- _Activity_
Up through the line that contains "Cs3KCl4 (Pm-3m) by", retype the entries exactly, beginning at the very first line.

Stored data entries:
First-principles data

antifluorite potassium sulfide, 1.5 GPa by PBEsol+D3(BJ) -> volume per atom 29.3 Å3/atom [experiment: K2S (Fm-3m) at ambient pressure: volume = 33.65 Å³/atom (diffraction)]
V3Co (Pm-3n) by r2SCAN -> volume per atom 12.3 Å3/atom
ScAuGe (P63mc) by PBE -> volume per atom 19.0 Å3/atom [experiment: volume = 18.34 Å³/atom (diffraction)]
Cs3KCl4 (Pm-3m) by PBEsol -> volume per atom 39.1 Å3/atom
SrLi (Pm-3m) by PET-OMat-S (machine-learned potential) -> volume per atom 38.1 Å3/atom
ZrTi2C3 (P-3m1) by WC -> volume per atom 10.9 Å3/atom
bct tin (I4/mmm) by PBE -> volume per atom 27.8 Å3/atom [experiment: volume = 29.51 Å³/atom (diffraction)]
fcc lead by PBEsol -> volume per atom 29.8 Å3/atom [experiment: volume = 30.32 Å³/atom (diffraction)]
Al4NAs3 (I-42m) by PET-OMAD-S (machine-learned potential) -> volume per atom 18.9 Å3/atom
Mo2SbP (P-6m2) by PET-MAD-S 1.6 (machine-learned potential) -> volume per atom 16.8 Å3/atom
Si2GeSn (Fmm2) by r2SCAN -> volume per atom 25.4 Å3/atom
C15 ZrMo2 (Fd-3m), (001) in-plane biaxial strain of -1.2% by EAM (force field) -> volume per atom 17.9 Å3/atom [experiment: unstrained ZrMo2 (Fd-3m): volume = 18.20 Å³/atom (diffraction)]
TaMo (Cmmm) by PBE -> volume per atom 16.9 Å3/atom
zinc blende tin carbide by r2SCAN -> volume per atom 16.2 Å3/atom
cubic double perovskite barium magnesium tungstate, 10 GPa by PBEsol -> volume per atom 12.4 Å3/atom [experiment: Ba2MgWO6 (Fm-3m) at ambient pressure: volume = 13.32 Å³/atom (diffraction)]
NaCl-type scandium arsenide, (001) in-plane biaxial strain of -2.4% by PBEsol -> volume per atom 19.0 Å3/atom [experiment: unstrained ScAs (Fm-3m): volume = 20.39 Å³/atom (diffraction)]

Calculated properties

## CuIn4 (space group I4/mmm, no. 139)
DFT (r2SCAN) results
unit-cell edge length a: 3.130 Å
lattice parameter c: 23.03 Å
density: 7.699 g/cm³
average nearest-neighbour interatomic distance: 2.945 Å

## TaZrSi2 (space group R-3m, no. 166)
PW91 results
theoretical bandgap energy: 0.00 eV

trigonal Hf2ZrSe6 (hafnium zirconium selenide) in P-31m, atomically thin sheet, number of layers: 3 | MACE-MPA-0+D3(BJ) (machine-learned potential) | cleavage energy 0.47 J/m2
monoclinic TiSnS2Se2 in P2/m, atomically thin sheet, number of layers: 2 | PBE+D3(BJ) | cleavage energy 0.43 J/m2
monoclinic NiP2SnSe6 in C2, atomically thin sheet, 1-layer | rev-vdW-DF2 | cleavage energy 0.29 J/m2
rhombohedral ZnSiCS in R3m, atomically thin sheet, number of layers: 2 | PBE+D3(BJ) | cleavage energy 0.52 J/m2
hexagonal indium monosulfide in P6_3/mmc, atomically thin sheet, 1-layer | PBE+D3(BJ) | cleavage energy 0.29 J/m2
SnSTe in P3m1, sheet, 3 layers | PBE+D3(BJ) | cleavage energy 0.42 J/m2
monoclinic CdGeI4 in Pm, atomically thin sheet, 1-layer | MACE-MPA-0+D3(BJ) (machine-learned potential) | cleavage energy 0.20 J/m2
trigonal GeSSe in P3m1, atomically thin sheet, 1-layer | PBE+D3 | cleavage energy 0.31 J/m2
monoclinic TaWS3Se in C2/m, atomically thin sheet, number of layers: 2 | PBE+D3(BJ) | cleavage energy 0.59 J/m2
GaAlTe2 in P3m1, sheet, 2 layers | PBE+D3(BJ) | cleavage energy 0.31 J/m2
FeOCl-type hafnium nitride chloride, atomically thin sheet, number of layers: 2 | PET-MAD-S 1.6+D3(BJ) (machine-learned potential) | cleavage energy 0.23 J/m2
3R-MoSSe in R3m, sheet, 3 layers | rev-vdW-DF2 | cleavage energy 0.53 J/m2
trigonal Pt2SSe2Te in P3m1, atomically thin sheet, 1-layer | PBE+D3(BJ) | cleavage energy 0.84 J/m2
monoclinic HfZrSe3Te in Pm, atomically thin sheet, 1-layer | PBE+D3(BJ) | cleavage energy 0.44 J/m2
trigonal InGaSe2 (indium gallium selenide) in P-3m1, atomically thin sheet, number of layers: 3 | PBE+D3(BJ) | cleavage energy 0.29 J/m2
trigonal vanadium disulfide in P-3m1, atomically thin sheet, number of layers: 2 | PBE+D3(BJ) | cleavage energy 0.64 J/m2
tetragonal tungsten trisulphide in P4/ncc, atomically thin sheet, number of layers: 3 | PET-OMat-S+D3(BJ) (machine-learned potential) | cleavage energy 0.39 J/m2
monoclinic WMo2S6 (tungsten molybdenum sulfide) in Cm, atomically thin sheet, number of layers: 2 | PBE+D3(BJ) | cleavage energy 0.56 J/m2
Janus PtSSe in P3m1, sheet, 2 layers | PBE+D3(BJ) | cleavage energy 0.72 J/m2
Ga4Te2SeS in Pm, sheet, 2 layers | PBE+D3(BJ) | cleavage energy 0.31 J/m2
monoclinic SnGeSb4Te8 in Cm, atomically thin sheet, number of layers: 2 | PET-OMat-S+D3(BJ) (machine-learned potential) | cleavage energy 0.50 J/m2
monoclinic WMoTe4 (tungsten molybdenum telluride) in Pm, atomically thin sheet, 1-layer | LDA (VWN) (remark: doubtful: it includes the strain energy of another functional's geometry) | cleavage energy 0.21 J/m2
Zn2NCl in R3m, sheet, 3 layers | PET-OMat-S+D3(BJ) (machine-learned potential) | cleavage energy 0.36 J/m2
3R-niobium diselenide in R3m, atomically thin sheet, number of layers: 3 | PBE+D3(BJ) | cleavage energy 0.62 J/m2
{"compound": "orthorhombic BaPbHf₂O₆", "space_group": "Pmm2, No. 25", "method": "PBEsol", "average electron effective mass [m_0]": 0.95}
{"compound": "ZrMoWO8", "space_group": "Cm", "system": "+0.75% uniaxial strain along [010]", "method": "GLLB-SC", "remark": "doubtful", "average electron effective mass [m_0]": 1.25}
{"compound": "triclinic C₁₀H₁₄MgN₄O₈", "space_group": "P-1, No. 2", "method": "r2SCAN+D3(BJ)", "remark": "doubtful", "average electron effective mass [m_0]": 3.24}
{"compound": "trigonal Cd₆S₅Se", "space_group": "P31m, No. 157", "method": "vdW-DF-cx", "average electron effective mass [m_0]": 0.11}
{"compound": "C2Cl4N3P", "space_group": "Cmcm", "method": "HSE06+D3", "remark": "doubtful", "average electron effective mass [m_0]": 4.64}
{"compound": "monoclinic BeAs₂", "space_group": "C2/c, No. 15", "method": "LAK", "average electron effective mass [m_0]": 0.41}
{"compound": "monoclinic ScOI", "space_group": "C2/m, No. 12", "system": "-2% biaxial strain parallel to (100)", "method": "r2SCAN+D3(BJ)", "average electron effective mass [m_0]": 1.53}
{"compound": "C₃NH₅Cl", "system": "two-dimensional crystal", "method": "HSE06", "remark": "doubtful: two programs disagree under PBEsol", "average electron effective mass [m_0]": 5.62}
{"compound": "monoclinic MgCdMo₂O₈", "space_group": "P2, No. 3", "method": "r2SCAN+rVV10", "average electron effective mass [m_0]": 1.77}
{"compound": "14H-SiC", "space_group": "P3m1, No. 156", "observed": "SiC (α, wurtzite, P63mc): electron mass = 0.6 m_e", "method": "HSE06", "average electron effective mass [m_0]": 0.46}
{"compound": "rhombohedral C₃H₁₂AlN", "space_group": "R3m, No. 160", "system": "under an applied pressure of 1 GPa", "method": "rVV10", "remark": "doubtful: two programs disagree under rVV10", "average electron effective mass [m_0]": 1.73}
{"compound": "monoclinic C₆Br₄O₆Ru₂", "space_group": "C2/m, No. 12", "system": "sheared by +3.6% between the [100] and [010] axes", "method": "rVV10", "remark": "doubtful", "average electron effective mass [m_0]": 3.30}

MACE-MPA-0 (machine-learned potential) run on Y3AlN4 [C2/m] finished: volume = 13.3 Å³/atom
DFT (PBEsol) run on AlNi2W [#225] finished: volume = 12.5 Å³/atom
DFT (PBE) run on ordered In0.5Ga0.5O [#194] finished: volume = 13.2 Å³/atom
SCAN run on WMoSe4, sheet, +2.25% uniaxial strain in its plane, at right angles to a shortest lattice vector, other dimensions held finished: electron affinity = 4.02 eV
PW91 run on nickel tungsten oxide [#13], +1.5% biaxial strain in the (001) plane, other dimensions held finished: net moment = 0.33 μB/atom
PET-OMAD-S (machine-learned potential) run on AlNb6P [#200] finished: shear modulus (Hill average) = 65.06 GPa, Young's modulus (Hill average) = 171.2 GPa, elastic constant C11 = 266.8 GPa, elastic constant C12 = 98.73 GPa, elastic constant C44 = 54.77 GPa, Poisson's ratio (Hill average) = 0.316
DFT (PBE) run on Co2NiSi6 [#139], +1.6% biaxial strain in the (110) plane finished: volume = 13.2 Å³/atom
DFT (PBEsol) run on HgBa2Ca2Pd3O8 [P4/mmm], on the lattice of HgBa2Ca2Cu3O8 finished: mean distance to the nearest neighbour = 2.115 Å, mean distance from the Pd site to its 4 nearest neighbours = 1.941 Å
DFT (PBEsol) run on ordered Cd0.5Zn0.5WO4 [#3], +3% biaxial strain in the (100) plane, other dimensions held (remark: doubtful) finished: hole mass (harmonic mean over directions) = 1.273 m_e, energy relative to the unstrained cell = 17.97 meV/atom
DFT (r2SCAN) run on vanadium(IV) selenide, 2D form, +0.5% biaxial strain in its plane (remark: not the ground state; doubtful) finished: work function = 5.39 eV
optB88-vdW run on cinnabar-type mercury(II) telluride finished: bulk modulus = 23 GPa; vs experiment: HgTe (4-coordinated): bulk modulus 42.3 GPa
rSCAN run on AgBiClP, 2D form, -1% biaxial strain in its plane finished: energy relative to the unstrained cell = 1.440 meV/atom, mean in-plane stress, positive in tension = -0.579 N/m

Simulation summary

crystal	case	theory	remark	result
amorphous InGaZnO4 of low density (5.24 g/cm³)	24 Ga atoms, defect-free, quenched sample 8	r²SCAN	not checked against measurements; a learned potential made the glass	site-to-site standard deviation of the initial-state gallium 1s core-level shift 0.20 eV; lowest Ga 1s binding energy relative to the mean over Ga atoms (initial state) -0.39 eV; initial-state EB,max − ⟨EB⟩ for the Ga 1s level of these atoms 0.31 eV
amorphous SiO2 with 4.1 OH per nm²	band of the twist of CH2 bonded to two C (one mode per cell) at the reacting site after the step O-H* + Si(nPr)Cl3 → O-Si(nPr)Cl2* + HCl, 1.5 nm² cell	rev-vdW-DF2	not checked against measurements; one small patch, and a learned potential made the glass; the product may have lower forms	IR band intensity per simulation cell (electric field along the surface normal) 0.1 km/mol
bare Ru(0001)	ordered monolayer of the alkyne C6H10 (R-C≡CH → RCC* + ½ H2, R = butyl), 5.29 molecules per nm², 1 per cell	r2SCAN+rVV10 on rev-vdW-DF2 geometries	this kind of calculation missed its lab check; such changes were mostly too negative	change in work function after coating (Δφ) -1.53 eV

Simulation summary

At the GAM level, MgZn2HgSeTe3 [Pm, monoclinic] shows a B0 of 33 GPa.
According to PET-OMat-S+D3(BJ) (machine-learned potential), WMo2Se4Te2 [Cm] has a B0 of 55 GPa.
At the r²SCAN level, Mg2Pd3Sn [C2/m, monoclinic] shows a B0 of 119 GPa.
At the PBEsol level, Na3LiCa4Tl4Sn4 [P-43m, cubic] shows a B0 of 32 GPa.
At the rev-vdW-DF2 level, MnPtSeS3 [Pm] (remark: not the ground state; doubtful: it relaxed to a cell whose proportions differ from the given one's by over 8%) shows a B0 of 47 GPa.
According to MACE-MPA-0 (machine-learned potential), Co5GaB2 [Immm, orthorhombic] has a B0 of 210 GPa.
According to PBEsol, Ga3AlPN2As [Pm] has a B0 of 116 GPa.
In experiments on BaTe (Fm-3m), the bulk modulus is 34.1 GPa (298 K, isothermal). At the PET-MAD-S 1.6 (machine-learned potential) level, rock-salt BaTe shows a B0 of 30 GPa.
At the PBEsol level, Al4SbP3 [P-43m, cubic] shows a B0 of 76 GPa.
According to SevenNet-l3i5 (machine-learned potential), Ta4AlS8 [F-43m, cubic] has a B0 of 80 GPa.
At the MACE-MPA-0 (machine-learned potential) level, Nb4CoNi5Al2 [Amm2, orthorhombic] shows a B0 of 179 GPa.
According to PET-MAD-S 1.6 (machine-learned potential), Mg4AgAu5InHg [P2/m, monoclinic] has a B0 of 80 GPa.
According to PBEsol, Ba3CaCo2Na2N2 [Fmmm] has a B0 of 48 GPa.
According to PET-OMAD-S (machine-learned potential), Cd5S2Se2Te [Cm, monoclinic] has a B0 of 51 GPa.
According to PBEsol, Zr2Ag3 [I4/mmm, tetragonal] has a B0 of 117 GPa.
At the r²SCAN level, Zr2VCu3 [R-3m, rhombohedral] shows a B0 of 115 GPa.
At the HSE06 level, Al2Si2S3O3 [P1] shows a B0 of 106 GPa.
According to MACE-MPA-0 (machine-learned potential), HfTi3Ru2 [Amm2, orthorhombic] has a B0 of 169 GPa.
According to Stillinger-Weber (force field), ZnCdHg2Te4 [Cm, monoclinic] has a B0 of 45 GPa.
At the PBEsol level, Zn2SeTe [Cm, monoclinic] shows a B0 of 57 GPa.
According to PET-OMat-S (machine-learned potential), Ag2CdSiS3Te [Cm, monoclinic] has a B0 of 46 GPa.
According to PET-OMat-S (machine-learned potential), TaV5Si2 [P-4m2] has a B0 of 176 GPa.
According to PET-OMat-S (machine-learned potential), Ti2CrAg [P4/mmm, tetragonal] has a B0 of 119 GPa.
At the rigid-ion Morse (force field) level, Ca3Al2O6 [I4/mmm, tetragonal] shows a B0 of 151 GPa.
At the PBEsol level, Co2NiPtB4 [Cm, monoclinic] shows a B0 of 303 GPa.
At the HSE06 level, SrInGaO4 [Imma] shows a B0 of 140 GPa.
According to SevenNet-l3i5 (machine-learned potential), CuBSe2 [Pna21, orthorhombic] has a B0 of 71 GPa.
At the r²SCAN level, CaZrNbVO8 [I-4m2] shows a B0 of 148 GPa.
According to PBEsol, Rb3HCl2 [P-3m1, trigonal] has a B0 of 14 GPa.
According to PBEsol, TaNb2Ru5 [Pbam, orthorhombic] has a B0 of 270 GPa.
According to SevenNet-l3i5+D3(BJ) (machine-learned potential), Ca2ZnO3 [Cmc21, orthorhombic] has a B0 of 93 GPa.
At the Stillinger-Weber (force field) level, Zn3Hg5Se4Te4 [Cm, monoclinic] shows a B0 of 53 GPa.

Computed values

tetragonal CoNiCu(110) in I4mm, d_slab = 7.1 Å by DFT-PBEsol → net magnetic moment μ 0.8 μB/atom
AuAgIn in F-43m by DFT-PBEsol (remark: doubtful) → DOS near E_F (about ±0.4 eV) 0.364 states/eV per atom
orthorhombic VTaO4 in Cmmm by PET-OMat-S (machine-learned potential) → mean atomic volume 12 Å^3/atom
trigonal W2SSeTe2 in P3m1 by r2SCAN+rVV10 → lattice parameter a 3.380 Å, c-axis length 13.57 Å
triclinic ordered GaSe0.25S0.75 in P1, zinc dopant on a gallium site (site 2 of 4), on 1 of 16 sublattice sites by PBE+D3(BJ) → lattice parameter a 3.678 Å, unit-cell parameter b 6.369 Å, c-axis length 7.925 Å, mean dopant–neighbour distance over the 4 closest atoms 2.409 Å, change in average atomic volume -0.985 %
TaNbCN in P3m1, neutral O interstitial, 36-atom cell by DFT-PBEsol → DOS near E_F (about ±0.4 eV) 0.452 states/eV per atom
Mg4ZnO5 in R-3m, F substituting for O (site 3 of 3), 20% F by DFT-PBEsol (remark: doubtful) → c-axis length 42.38 Å, change in average atomic volume 14.96 %
rhombohedral Hf2CO in R-3m, neutral oxygen vacancy defect, supercell size: 28 atoms, reference: pure elements by MACE-MPA-0 (machine-learned potential) → formation enthalpy 5.0 eV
DFT results

At the VASP (PBEsol with hybrid band edges) level, WS$_2$:Nb (N_Nb = 10^20.7 cm⁻³, T$_{growth}$ = 1100 °C, anion share = 0.7) shows a common logarithm of the number of holes per cubic centimeter of 20.70 and a supersaturation (μ − μ$_{sat}$) of 0.185 eV.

- _Output for this exercise_
First-principles data

antifluorite potassium sulfide, 1.5 GPa by PBEsol+D3(BJ) -> volume per atom 29.3 Å3/atom [experiment: K2S (Fm-3m) at ambient pressure: volume = 33.65 Å³/atom (diffraction)]
V3Co (Pm-3n) by r2SCAN -> volume per atom 12.3 Å3/atom
ScAuGe (P63mc) by PBE -> volume per atom 19.0 Å3/atom [experiment: volume = 18.34 Å³/atom (diffraction)]
Cs3KCl4 (Pm-3m) by PBEsol -> volume per atom 39.1 Å3/atom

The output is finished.